On Mon, Mar 19, 2018 at 5:26 AM, xsong682@xxxxxxxx <xsong682@xxxxxxxx> wrote:
> Thanks for your reply.
>
> I think there are 2 scenarios:
> 1. Peering for non-Primary OSD down
> for example,  PG [1, 3, 5] -> [1, 3, 6], osd 1 is always the primary OSD, and the data should be correct except data corruption, and we can read data directly from 1 before peered.
> I think we can check  "primay of last interval == primay of current interval", if equal, the primay haven't get changed, and we run into this scenario. Calcuation last interval and current
> interval is much fast than peering, so we can first calc them then compare them.

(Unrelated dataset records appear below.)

{"formula": "alpha-manganese molybdate", "xc": "r2SCAN+U+rVV10, without spin-orbit coupling, averaged at 300 K, over all directions", "⟨mh*⟩ [m_0]": 4.40}
{"formula": "Ba₃Hf₂O₇", "sg": "I4/mmm, #139", "xc": "r2SCAN, averaged at 300 K, over all directions", "⟨mh*⟩ [m_0]": 2.74}
{"formula": "CsK2Sc(PO4)2", "sg": "P-3m1", "xc": "r2SCAN+rVV10, averaged at 300 K", "⟨mh*⟩ [m_0]": 3.83}
{"formula": "CdSiN₂", "sg": "Pna2₁, #33", "xc": "r2SCAN, averaged at 300 K, over all directions", "⟨mh*⟩ [m_0]": 1.08}
{"formula": "NaPaO₃", "sg": "Pm-3m, #221", "xc": "r2SCAN, averaged at 300 K, over all directions", "⟨mh*⟩ [m_0]": 0.73}
{"formula": "CdZn₂Te₂S", "sg": "Cmc2₁, #36", "xc": "r2SCAN+rVV10, without spin-orbit coupling, averaged at 300 K, over all directions", "⟨mh*⟩ [m_0]": 0.73}
{"formula": "TmCrO3", "sg": "Pnma", "xc": "r2SCAN+U+rVV10, without spin-orbit coupling, averaged at 300 K, over all directions", "⟨mh*⟩ [m_0]": 3.74}
{"formula": "Mg₄(CN₂)N₂", "sg": "Pnma, #62", "xc": "r2SCAN, averaged at 300 K, over all directions", "⟨mh*⟩ [m_0]": 1.09}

If you try and draw out how to do this detection, I think you'll
realize that identifying if the primary OSD has changed (from only
that primary's local state) is exactly as difficult as peering when
you lose the primary OSD.

That is
Given a cluster of 5 nodes, a PG "pg" with acting OSDs 1,2,3, and a
starting osdmap epoch 42; how does osd 1 differentiate between the
global states
1) osdmap 43 has been issued marking down osd 3, and
2) immediately afterwards, osdmap 44 was issued marking down osd 1?

The only way it can do that is by contacting osd.2 and making sure
that it forms an acting set in which all osds agree "1 and 2 are
acting from epoch 43". And that's exactly what peering does.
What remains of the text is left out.